The club has done a number of charity projects over the years, including collecting toys for children at the Genieve Shelter and doing other fundraisers for various causes.

“We’re trying to show that every guy that gets on a motorcycle is not an outlaw,” Jenkins said.

Most folks in the community knew him from working at his mother’s restaurant and gas station, Nellie’s Auto Luncheonette.

“He was the jack of all trades around there,” his nephew Daeman Odom said. “He was doing most of the cooking himself.”

Odom said his uncle also was the disc jockey at the store when it had a dance hall in it.

“He always used to help her in there,” Wiggins said. “He was her sidekick with cooking.”

Saunders’ specialties were fried chicken and the “big beef burgers” that he fixed for special customers.

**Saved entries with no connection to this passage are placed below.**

Zr 6.415 0.915 -1.348
Zr 2.626 4.477 -1.303
Zr 6.187 4.488 -1.348
Zr 6.324 8.099 -1.308
Zr 9.899 8.123 -1.313
Zr 6.377 11.729 -1.303
Zr 2.979 0.869 -1.245
Zr 9.624 4.534 -1.244
O 6.304 2.701 -0.297
O 6.265 6.288 -0.288
O 9.758 6.38 -0.258
O 6.261 9.945 -0.276
O 2.792 2.722 -0.249
C 0.901 0.899 0.036
O 4.538 4.465 0.211
O 8.055 4.527 0.248
O 8.005 8.148 0.228
O 4.501 8.102 0.373
Zr 4.519 6.218 1.222
Zr 8.115 6.368 1.311
O 6.244 6.517 2.347
O 4.501 8.104 3.897

A periodic cell (CO39Zr20, charge +3, atomic moments summing to 0.7 μB), relaxed in r2SCAN:
60
Lattice="3.6008 7.2017 -5.2272 3.6008 7.2017 5.2272 7.2017 -3.6008 -5.2272" pbc="T T T"
O 9.763 2.686 -7.98
O 8.058 4.57 -7.695
Zr 6.271 4.302 -6.648
Zr 9.824 4.539 -6.585
O 6.349 2.595 -5.511
O 9.837 2.78 -5.402
O 10.009 6.263 -5.434
O 13.529 9.857 -5.368
O 5.632 7.058 -5.186
O 4.697 4.534 -5.069
O 7.868 4.656 -5.089
O 8.11 7.961 -5.128
O 8.14 0.871 -5
O 11.691 8.14 -5.041
Zr 4.559 2.69 -4.036
Zr 11.737 6.387 -3.997
Zr 8.05 9.85 -4.007
Zr 8.095 -0.873 -3.892
Zr 8.111 2.766 -3.929
Zr 11.669 9.904 -3.938
Zr 8.183 6.277 -3.81
Zr 4.405 6.166 -3.704
O 2.731 2.507 -2.943
O 6.303 2.794 -2.922
O 6.284 9.748 -2.905
O 9.894 9.916 -2.862
O 6.364 -0.958 -2.809
O 10.004 2.874 -2.801
O 9.965 6.126 -2.817
O 6.31 6.203 -2.817
O 4.736 0.878 -2.576
O 8.046 4.468 -2.453
O 8.152 8.03 -2.45
O 8.074 11.649 -2.49
O 8.187 0.993 -2.428
O 4.383 4.478 -2.423
O 11.688 7.998 -2.412
O 4.469 7.947 -2.286
Zr 3.067 1.026 -1.488
Zr 6.215 4.476 -1.351
Zr 6.421 0.857 -1.306
Zr 9.664 4.439 -1.252
Zr 9.91 7.988 -1.313
Zr 6.322 8.088 -1.292
Zr 6.362 11.767 -1.325
Zr 2.613 4.572 -1.233
O 2.857 2.727 -0.288
O 6.224 2.654 -0.281
O 6.329 9.98 -0.311
O 6.337 6.251 -0.201
O 9.831 6.276 -0.157
C 1.097 0.871 -0.035
O 8.043 8.099 0.142
O 8.06 4.448 0.175
O 4.497 4.517 0.168
O 4.657 8.093 0.465
Zr 4.547 6.222 1.263
Zr 8.1 6.312 1.267
O 6.256 6.448 2.511
O 4.518 8.335 3.84

A periodic cell (CO39Zr20, charge +6), relaxed in r2SCAN:
60
Lattice="3.6008 7.2017 -5.2272 3.6008 7.2017 5.2272 7.2017 -3.6008 -5.2272" pbc="T T T"
O 9.814 2.631 -7.989
O 8.089 4.491 -7.671
Zr 6.287 4.411 -6.583
Zr 9.948 4.579 -6.549
O 5.643 6.687 -5.46
O 6.273 2.667 -5.448
O 9.879 2.77 -5.429
O 10.054 6.414 -5.413
O 8.004 7.999 -5.158
O 7.92 4.698 -5.104
O 12.019 8.329 -5.101
O 8.101 0.978 -5.029
O 4.505 4.472 -4.954
Zr 11.805 6.476 -4.095
Zr 4.569 2.62 -4.023
Zr 8.091 2.845 -3.971
Zr 8.031 9.754 -3.989
Zr 8.219 6.34 -3.851
Zr 8.118 -0.738 -3.83
Zr 11.563 9.927 -3.761
Zr 4.479 6.029 -3.531
O 6.31 -0.924 -2.782
O 2.677 2.591 -2.85
O 6.353 2.74 -2.813
O 9.818 2.901 -2.799
O 9.995 6.13 -2.822
O 6.319 6.367 -2.846
O 6.373 9.951 -2.769
O 9.777 10.026 -2.77
O 4.716 0.947 -2.571
O 8.164 0.868 -2.477
O 7.918 4.611 -2.504
O 8.177 8.043 -2.472
O 4.492 8.079 -2.48
O 11.604 8.084 -2.471
O 4.438 4.413 -2.288
O 8.11 12.009 -2.322
Zr 3.04 1.055 -1.527
Zr 6.417 0.927 -1.389
Zr 9.563 4.625 -1.443
Zr 6.372 11.57 -1.365
Zr 6.324 7.982 -1.299
Zr 6.233 4.366 -1.227
Zr 2.549 4.524 -1.217
Zr 9.906 8.027 -1.234
O 2.49 2.564 -0.162
O 6.224 6.188 -0.21
O 10.085 6.199 -0.156
O 6.332 9.853 -0.237
O 7.005 13.926 -0.185
O 6.241 2.604 -0.13
O 8.142 4.389 0.128
O 8.107 7.985 0.121
O 4.354 4.407 0.269
O 4.535 8.121 0.326
Zr 4.466 6.229 1.244
Zr 8.121 6.241 1.324
O 6.379 6.477 2.411
O 4.504 7.847 3.474
C 4.522 7.033 4.47

A periodic cell (CO39Zr20, charge +5, atomic moments summing to 0.7 μB), relaxed in r2SCAN:
60
Lattice="3.6008 7.2017 -5.2272 3.6008 7.2017 5.2272 7.2017 -3.6008 -5.2272" pbc="T T T"
O 9.819 2.674 -8.017
O 8.069 4.519 -7.649
Zr 9.916 4.59 -6.557
Zr 6.264 4.456 -6.549
O 6.3 2.684 -5.451
O 5.695 6.54 -5.536
O 9.855 2.791 -5.448
O 10.05 6.417 -5.428
O 7.933 4.709 -5.082
O 8 8.034 -5.102
O 11.982 8.33 -5.08
O 8.108 0.978 -5.007
O 4.509 4.432 -4.944
Zr 11.801 6.47 -4.073
Zr 4.562 2.618 -3.991
Zr 8.092 2.85 -3.977
Zr 8.043 9.832 -3.951
Zr 8.121 -0.752 -3.839
Zr 8.206 6.359 -3.836
Zr 11.573 9.944 -3.765
Zr 4.476 6.063 -3.588
O 2.691 2.573 -2.857
O 6.314 6.359 -2.857
O 6.315 -0.934 -2.812
O 6.343 2.743 -2.822
O 9.832 2.869 -2.829
O 9.993 6.142 -2.832
O 6.353 9.934 -2.784
O 9.806 9.991 -2.765
O 4.702 0.924 -2.521
O 8.159 0.861 -2.451
O 7.946 4.597 -2.484
O 8.167 8.049 -2.431
O 4.494 8.081 -2.43
O 11.636 8.085 -2.449
O 8.111 11.884 -2.377
O 4.434 4.452 -2.304
Zr 3.017 1.043 -1.477
Zr 6.419 0.945 -1.369
Zr 9.607 4.615 -1.422
Zr 6.318 8.013 -1.297
Zr 6.377 11.63 -1.347
Zr 6.23 4.409 -1.25
Zr 2.571 4.546 -1.209
Zr 9.913 8.057 -1.245
C 0.927 -0.023 -0.581
O 6.305 9.878 -0.251
O 6.954 13.757 -0.287
O 2.534 2.622 -0.179
O 6.265 6.211 -0.223
O 10.058 6.228 -0.174
O 6.239 2.644 -0.149
O 8.164 4.4 0.145
O 8.112 8.021 0.152
O 4.374 4.458 0.257
O 4.546 8.125 0.369
Zr 4.483 6.261 1.296
Zr 8.113 6.257 1.313
O 6.358 6.472 2.377
O 4.512 7.875 3.489

A periodic cell (CO39Zr20, charge +6), relaxed in r2SCAN:
60
Lattice="3.6008 7.2017 -5.2272 3.6008 7.2017 5.2272 7.2017 -3.6008 -5.2272" pbc="T T T"
O 10.036 6.083 -7.951
O 10.001 2.869 -7.944
O 8.021 4.495 -7.595
Zr 6.151 4.479 -6.539
Zr 9.73 4.509 -6.385
O 6.26 2.743 -5.38
O 6.101 6.203 -5.364
O 13.674 9.993 -5.385
O 9.923 2.698 -5.348
O 9.85 6.366 -5.333
O 8.054 1.108 -5.145
O 8.13 4.552 -5.039
O 11.756 8.169 -5.042
O 7.776 8.1 -4.878
O 4.758 8.094 -4.322
Zr 7.944 -0.567 -4.097
Zr 8.079 2.802 -3.954
Zr 4.375 5.947 -4.01
Zr 11.825 6.309 -3.86
Zr 8.236 6.361 -3.933
Zr 8.198 9.878 -3.923
Zr 4.637 2.619 -3.79
Zr 11.784 9.894 -3.798
C 5.572 8.113 -3.324
O 2.815 2.615 -2.774
O 9.792 2.846 -2.751
O 9.949 6.327 -2.8
O 5.914 9.236 -2.798
O 9.942 9.865 -2.786
O 6.401 2.627 -2.698
O 5.883 6.995 -2.749
O 8.212 0.794 -2.501
O 4.613 4.53 -2.438
O 7.869 4.809 -2.439
O 11.817 8.095 -2.448
O 7.905 11.515 -2.444
O 4.596 0.746 -2.296
O 8.13 8.11 -2.292
Zr 9.721 4.599 -1.445
Zr 9.981 8.163 -1.363
Zr 6.458 0.815 -1.339
Zr 2.777 0.855 -1.326
Zr 2.762 4.51 -1.244
Zr 6.264 11.821 -1.182
Zr 6.272 4.347 -1.092
Zr 6.578 8.075 -0.863
O 2.52 2.768 -0.158
O 10.005 6.267 -0.186
O 6.229 9.916 -0.18
O 6.167 2.557 -0.115
O 6.366 6.204 -0.096
O 8.115 4.391 0.19
O 4.507 4.482 0.218
O 4.519 8.084 0.181
O 7.99 11.503 0.153
O 8.191 8.027 0.376
Zr 4.423 6.335 1.338
Zr 8.077 6.14 1.445
O 6.229 6.272 2.463
O 4.481 8.138 2.987

A periodic cell (CO39Zr20, charge +4), relaxed in r2SCAN:
60
Lattice="3.6008 7.2017 -5.2272 3.6008 7.2017 5.2272 7.2017 -3.6008 -5.2272" pbc="T T T"
O 9.877 2.741 -8.076
O 8.028 4.517 -7.667
Zr 9.91 4.536 -6.506
Zr 6.252 4.672 -6.505
O 9.777 2.665 -5.463
O 6.245 2.832 -5.467
O 6.974 -1.61 -5.361
O 6.153 6.427 -5.355
O 10.053 6.421 -5.442
O 8.112 4.628 -5.098
O 8.081 8.134 -5.127
O 7.875 0.877 -5.007
O 4.355 4.5 -4.952
O 12.118 8.263 -4.953
C 7.484 -2.719 -4.911
Zr 8 2.755 -4.062
Zr 4.507 2.608 -3.96
Zr 8.023 6.401 -3.985
Zr 8.082 9.867 -3.957
Zr 11.726 6.303 -3.924
Zr 11.639 9.93 -3.846
Zr 8.169 -0.753 -3.706
Zr 4.557 6.147 -3.688
O 6.255 -0.914 -2.869
O 6.255 2.585 -2.863
O 2.729 2.725 -2.8
O 9.794 2.73 -2.823
O 9.804 6.286 -2.803
O 9.856 9.882 -2.818
O 6.338 6.325 -2.735
O 6.376 9.947 -2.734
O 7.861 4.456 -2.614
O 4.452 0.863 -2.49
O 8.067 8.127 -2.47
O 11.654 8.084 -2.408
O 8.095 11.787 -2.355
O 8.121 0.83 -2.332
O 4.493 4.513 -2.326
O 4.54 8.142 -2.27
Zr 9.65 4.498 -1.779
Zr 6.241 0.907 -1.4
Zr 2.727 0.965 -1.414
Zr 9.859 8.305 -1.393
Zr 2.623 4.461 -1.283
Zr 6.318 7.974 -1.284
Zr 6.354 11.476 -1.274
Zr 6.264 4.447 -1.232
O 6.337 2.662 -0.192
O 10.592 3.373 -0.168
O 6.349 9.72 -0.152
O 2.534 2.643 -0.139
O 6.261 6.24 -0.12
O 8.202 4.485 0.057
O 8.358 7.899 0.145
O 4.423 4.457 0.245
O 4.385 8.06 0.289
Zr 4.438 6.274 1.323
Zr 7.991 6.209 1.376
O 6.253 6.336 2.449
O 4.484 8.158 2.827

A periodic cell (CO39Zr20, charge +2), relaxed in r2SCAN:
60
Lattice="3.6008 7.2017 -5.2272 3.6008 7.2017 5.2272 7.2017 -3.6008 -5.2272" pbc="T T T"
O 9.884 2.742 -8.059
O 8.112 4.557 -7.6
Zr 6.312 4.572 -6.497
Zr 9.924 4.665 -6.508
O 6.276 2.727 -5.452
O 9.919 2.853 -5.481
O 6.108 6.431 -5.481
O 13.553 9.931 -5.461
O 6.599 -1.047 -5.428
O 9.842 6.432 -5.407
C 7.686 -2.1 -5.136
O 8.013 4.632 -5.012
O 7.966 8.272 -5.032
O 8.176 1.014 -4.921
O 4.497 4.527 -4.947
O 11.761 8.142 -4.898
Zr 8.04 2.836 -3.958
Zr 4.503 2.666 -3.948
Zr 4.471 6.383 -3.921
Zr 8.098 6.439 -3.907
Zr 11.722 6.352 -3.863
Zr 11.722 9.978 -3.941
Zr 8.21 9.933 -3.787
Zr 8.169 -0.651 -3.62
O 9.837 2.738 -2.895
O 6.292 6.468 -2.888
O 6.276 -0.82 -2.756
O 2.742 2.746 -2.755
O 6.283 2.749 -2.829
O 9.901 6.322 -2.839
O 9.963 9.937 -2.781
O 6.398 9.984 -2.754
O 8.014 4.599 -2.452
O 4.545 0.955 -2.428
O 4.511 4.667 -2.392
O 8.158 8.14 -2.363
O 8.145 11.813 -2.37
O 11.703 8.108 -2.323
O 4.515 8.196 -2.343
O 8.104 0.977 -2.209
Zr 2.744 0.844 -1.514
Zr 9.89 4.394 -1.493
Zr 6.299 4.521 -1.367
Zr 2.692 4.715 -1.359
Zr 6.273 1.005 -1.256
Zr 6.293 8.07 -1.294
Zr 9.955 8.1 -1.275
Zr 6.383 11.698 -1.215
O 6.101 6.252 -0.257
O 1.751 2.145 -0.196
O 6.304 2.796 -0.172
O 6.395 9.88 -0.173
O 4.117 4.339 0.234
O 8.124 4.556 0.189
O 8.194 7.983 0.21
O 4.493 8.204 0.219
Zr 4.44 6.332 1.246
Zr 8.149 6.249 1.358
O 6.34 6.346 2.331
O 4.504 8.031 2.718

A periodic cell (CO95Zr48, charge -2), relaxed in r2SCAN:
144
Lattice="0 -7.2017 10.4544 7.2017 -10.8025 0 7.2017 10.8025 0" pbc="T T T"
C 0.9 0.896 0.124
O 8.096 8.148 0.243
O 4.435 -6.276 0.288
O 8.106 -6.349 0.253
O 4.569 -2.73 0.293
O 8.103 -2.728 0.298
O 11.635 -2.728 0.294
O 4.599 0.897 0.309
O 8.101 0.898 0.3
O 11.6 0.901 0.311
O 4.566 4.526 0.289
O 8.099 4.527 0.271
Zr 8.1 -8.189 1.282
Zr 8.103 -4.551 1.307
Zr 4.504 -4.504 1.323
Zr 11.7 -4.503 1.32
Zr 4.494 -0.908 1.304
Zr 8.102 -0.909 1.307
Zr 11.71 -0.906 1.303
Zr 0.902 -0.821 1.284
Zr 4.491 2.704 1.3
Zr 8.101 2.712 1.294
Zr 11.711 2.706 1.301
Zr 8.101 6.346 1.295
O 2.705 -4.504 2.337
O 6.299 -4.499 2.346
O 9.905 -4.5 2.346
O 6.307 -0.906 2.35
O 6.308 2.707 2.343
O 9.896 2.706 2.344
O 6.297 6.299 2.338
O 6.296 -8.097 2.365
O 9.907 -8.096 2.363
O 2.707 -0.911 2.363
O 9.895 -0.906 2.35
O 13.497 -0.914 2.361
O 8.101 -9.904 2.916
O 4.505 -6.299 2.897
O 8.101 -6.23 2.923
O 0.901 -2.778 2.912
O 4.501 -2.706 2.906
O 8.102 -2.712 2.908
O 11.702 -2.707 2.907
O 4.502 0.901 2.904
O 8.101 0.901 2.895
O 11.702 0.897 2.905
O 4.497 4.503 2.898
O 8.101 4.511 2.855
Zr 6.293 -9.896 3.931
Zr 2.688 -6.304 3.901
Zr 6.305 -6.307 3.927
Zr 9.899 -6.308 3.925
Zr 2.695 -2.695 3.923
Zr 6.304 -2.708 3.928
Zr 9.9 -2.708 3.927
Zr 13.508 -2.695 3.922
Zr 2.709 0.905 3.93
Zr 6.304 0.896 3.921
Zr 9.898 0.895 3.921
Zr 6.313 4.5 3.901
O 6.293 -11.699 4.965
O 6.302 -8.1 4.973
O 9.901 -8.101 4.971
O 2.698 -4.506 4.952
O 6.303 -4.506 4.963
O 9.901 -4.507 4.963
O 13.506 -4.506 4.954
O 2.708 -0.897 4.967
O 6.298 -0.904 4.958
O 9.907 -0.905 4.958
O 6.308 2.702 4.952
O 9.896 2.701 4.953
O 8.102 4.5 5.417
O 4.494 -9.896 5.518
O 8.101 -9.901 5.519
O 4.49 -6.304 5.505
O 8.101 -6.309 5.52
O 11.713 -6.305 5.505
O 0.9 -2.687 5.499
O 4.501 -2.707 5.519
O 8.101 -2.704 5.511
O 11.703 -2.708 5.519
O 4.508 0.907 5.518
O 8.102 0.889 5.492
Zr 8.102 -11.703 6.548
Zr 0.901 -4.518 6.5
Zr 8.102 -4.508 6.55
Zr 4.499 -0.902 6.538
Zr 8.101 -0.901 6.54
Zr 11.704 -0.902 6.538
Zr 8.102 2.716 6.501
Zr 4.498 -8.086 6.561
Zr 8.102 -8.103 6.559
Zr 11.705 -8.087 6.562
Zr 4.496 -4.517 6.558
Zr 11.708 -4.518 6.557
O 6.3 -11.7 7.571
O 9.903 -11.701 7.571
O 2.685 -8.128 7.568
O 6.302 -8.118 7.581
O 9.901 -8.118 7.58
O 2.685 -4.473 7.566
O 6.303 -4.487 7.572
O 9.901 -4.487 7.573
O 13.519 -4.479 7.568
O 6.3 -0.904 7.564
O 9.903 -0.905 7.564
O 6.317 2.672 7.566
O 0.901 -6.303 7.929
O 8.101 -13.49 8.108
O 4.506 -9.915 8.128
O 8.102 -9.914 8.133
O 4.517 -6.303 8.104
O 8.102 -6.302 8.127
O 11.687 -6.304 8.104
O 4.506 -2.691 8.125
O 8.101 -2.691 8.117
O 11.698 -2.691 8.125
O 4.495 0.888 8.127
O 8.102 0.883 8.1
Zr 6.304 -13.516 9.143
Zr 2.697 -9.893 9.14
Zr 2.698 -2.714 9.144
Zr 6.305 0.912 9.142
Zr 6.302 -9.92 9.171
Zr 9.902 -9.919 9.172
Zr 2.585 -6.306 9.185
Zr 6.278 -6.304 9.158
Zr 9.926 -6.304 9.158
Zr 13.62 -6.301 9.182
Zr 6.304 -2.687 9.162
Zr 9.898 -2.686 9.161
O 6.141 -15.272 10.181
O 6.322 -11.735 10.19
O 9.886 -11.734 10.19
O 2.863 -8.139 10.179
O 6.336 -8.118 10.18
O 9.869 -8.117 10.18
O 13.331 -8.134 10.174
O 2.867 -4.471 10.177
O 6.334 -4.489 10.174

Wiggins also said her brother always came to the rescue of friends and neighbors as a handyman and deliveryman.

“He loved to do all those kinds of handyman jobs,” she said. “If I got caught in snowstorms, hurricanes or whatever, he would find his way to me back here in the country and bring me anything from ice to water to food.”

Wiggins added that her brother’s legacy will be not allowing his health problems to stand in the way of what he wanted to do in life.

“It’s a wonderful rest for him,” she said. “I’m glad he’s not suffering anymore.”

A funeral service will be held at 11 a.m. today, Sept. 10, at Mt. Sinai Baptist Church. Interment will be at the church cemetery.